Question

In case of a vibrating string, the frequency of the first overtone is equal to the frequency of the-
$\left( {\text{A}} \right)$ Fundamental
$\left( {\text{B}} \right)$ First harmonic
$\left( {\text{C}} \right)$ Second harmonic
$\left( {\text{D}} \right)$ Third harmonic

Answer 1

HINT: Here we have to find the correct length for wavelength.
Also compare the two formulae of frequency.
We will get the required answer.

Formulae used:
$\nu = n\lambda$, $\nu = \sqrt {\dfrac{T}{m}}$

Complete step by step solution:
For fundamental,
$l = \dfrac{\lambda }{2}$
$\Rightarrow \lambda = 2l$
Now, we know that
$\nu = n\lambda$
Putting the value of $\lambda$ and we get,
$\Rightarrow \nu = n \times 2l$
Now we use the formula,
$\nu = \sqrt {\dfrac{T}{m}}$
Putting the value of $\nu$ and we get,
$n \times 2l = \sqrt {\dfrac{T}{m}}$
Take $n$ term as LHS and remaining as RHS we get,
$\Rightarrow n = \dfrac{1}{{2l}}\sqrt {\dfrac{T}{m}}$
For first overtone,
${\lambda _1} = l$
So we can write it as,
$\nu = {n_1}{\lambda _1} = {n_1}l$
But, $\nu = \sqrt {\dfrac{T}{m}}$
Putting the value of $v$ and we get
${n_1}{\lambda _1} = \sqrt {\dfrac{T}{m}}$
Take ${n_1}$ term as LHS and remaining as RHS we get,
${n_1} = \dfrac{1}{{{\lambda _1}}}\sqrt {\dfrac{T}{m}}$
On multiplying numerator and denominator by 2, we get
${n_1} = 2\left[ {\dfrac{1}{{2l}}\sqrt {\dfrac{T}{m}} } \right]$
Since $n = \dfrac{1}{{2l}}\sqrt {\dfrac{T}{m}}$
$\Rightarrow {n_1} = 2n$
Thus the correct option is option $\left( {\text{C}} \right)$.

Additional information:
Whenever a string is set into vibrations, the vibrations consist of a fundamental frequency and a few higher frequencies and overtones.
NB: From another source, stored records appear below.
Formula, Symmetry, System, Functional, Remark, Result
monoclinic BaGeTe2, No. 6, -, ML-r²SCAN+rVV10 and r²SCAN, -, Fröhlich polaron coupling constant for holes 1.3
cubic Zn4B6O12Se, No. 217, -, ML-r²SCAN, -, piezoelectric stress coefficient e33 maximized over crystal orientation 0.1 C/m2
orthorhombic TiP2Se6, No. 31, 300 K, ML-r²SCAN, -, lattice thermal conductivity along the c axis 1.3 W/mK
tetragonal PdBaTe, No. 109, "N_Te, under the most favorable growth conditions for the defect", ML-r²SCAN+rVV10 with HSE06 band edges, further charges may be stable, defect formation energy of the -1 charge state for EF at the valence band edge 3.6 eV
monoclinic TiMn2F8, No. 12, -, ML-r²SCAN+U, -, hydrostatic pressure coefficient of the energy gap -46 meV/GPa
monoclinic Ta7PuCa7Ba9N24, No. 15, -, ML-r²SCAN, -, r2SCAN band gap before spin-orbit correction 1.2 eV
SrK2O6, P63/mcm, "(0001) surface, from the bulk band edges", ML-HSE06, -, electron affinity (EA) 1.1 eV
monoclinic Sn2Ni6Ac6Te12I9, No. 11, -, ML-r²SCAN+rVV10, -, Js 0.01 T
AgMg(110) on GaN(11−20) (wurtzite structure), -, -, ML-r²SCAN+rVV10, -, equilibrium interface separation deq 2.1 Å
monoclinic HfCuSc2P4, No. 10, -, ML-r²SCAN, -, cohesive energy including spin-orbit coupling 5.1 eV atom⁻¹
rhombohedral NiMnTi2Sr4O12, No. 146, 300 K, ML-r²SCAN+U, -, median velocity of the phonons responsible for heat conduction 3.4 km/s
monoclinic MnBaGe2S6, No. 15, -, ML-r²SCAN, -, phonon contribution to the Helmholtz free energy (T = 600 K) -141 meV atom⁻¹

Approximate values from a learned model for possibly hypothetical materials (not calculations)

We ran ML-r2SCAN+rVV10 on ScAg2Mn3Te6 [C2/m] and found that its cohesive energy is 3.56 eV/atom.
When HfCo3TcNi4Pt3Rh4 [F-43m, #216] is calculated with ML-r2SCAN, the cohesive energy is 5.47 eV/atom.
We ran ML-r2SCAN on BaSrCu2O4 [Cc, #9] and found that its cohesive energy is 4.70 eV/atom.
We ran ML-r2SCAN on Ca12Al6Pd6Au13 [R-3m, #166] and found that its cohesive energy is 3.92 eV/atom.
When VFe2Al3 [P-3m1] is calculated with ML-r2SCAN, the cohesive energy is 4.38 eV/atom.
We ran ML-r2SCAN on La2Ga3SiGe2 [Pc] and found that its cohesive energy is 4.20 eV/atom.
When Ba2IrGa [R3m, #160] is calculated with ML-r2SCAN+rVV10, the cohesive energy is 4.21 eV/atom.
We ran ML-r2SCAN on YIr2AlB [Cmcm] and found that its cohesive energy is 6.51 eV/atom.
We ran ML-r2SCAN on CoAg4Hg16Ir [C2/m, #12] and found that its cohesive energy is 1.67 eV/atom.
We ran ML-r2SCAN+rVV10 on C12H20WN10O6 [P-1] and found that its cohesive energy is 4.69 eV/atom.
We ran ML-r2SCAN on BaNb3 [P63/mmc, #194] and found that its cohesive energy is 4.92 eV/atom.
When CaAg11 [I41/amd, #141] is calculated with ML-r2SCAN, the cohesive energy is 2.87 eV/atom.
We ran ML-r2SCAN on CaMg3Ga2 [C2/m, #12] and found that its cohesive energy is 2.41 eV/atom.
We ran ML-r2SCAN on Sc2GaMn3 [C2, #5] and found that its cohesive energy is 3.74 eV/atom.
We ran ML-r2SCAN on MgYReN4 [Pnma, #62] and found that its cohesive energy is 5.65 eV/atom.
We ran ML-r2SCAN on Ba2Ag2Zn15 [R-3m] and found that its cohesive energy is 1.83 eV/atom.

Resonance causes a vibrating string to produce sound with constant frequency. An overtone is ant frequency higher than the fundamental frequency of a sound.

There are four properties that affect the vibrations in the string-
Length of the string- when the length of the string is varied, it vibrated with a different frequency.
Diameter of the string- if the strings are thicker, they vibrate slower and hence produce lower frequencies.
Tensions in the strings- tighter strings produce higher frequencies than lose strings.
Density of the string- dense material vibrates slowly than less dense ones and hence less dense strings produce high frequencies.

The formulae that we calculated above are widely used to tune numerous string instruments like guitar, sitar, veena etc. these are similar to the one with a hollow pipe hence, they are also used to tune wing pipe instruments like flute.

Note: Always remember to consider the length from node to node and not node to anti node. Once you find the relation between the wavelength and length, all you have to do is put it in the formula and calculate n.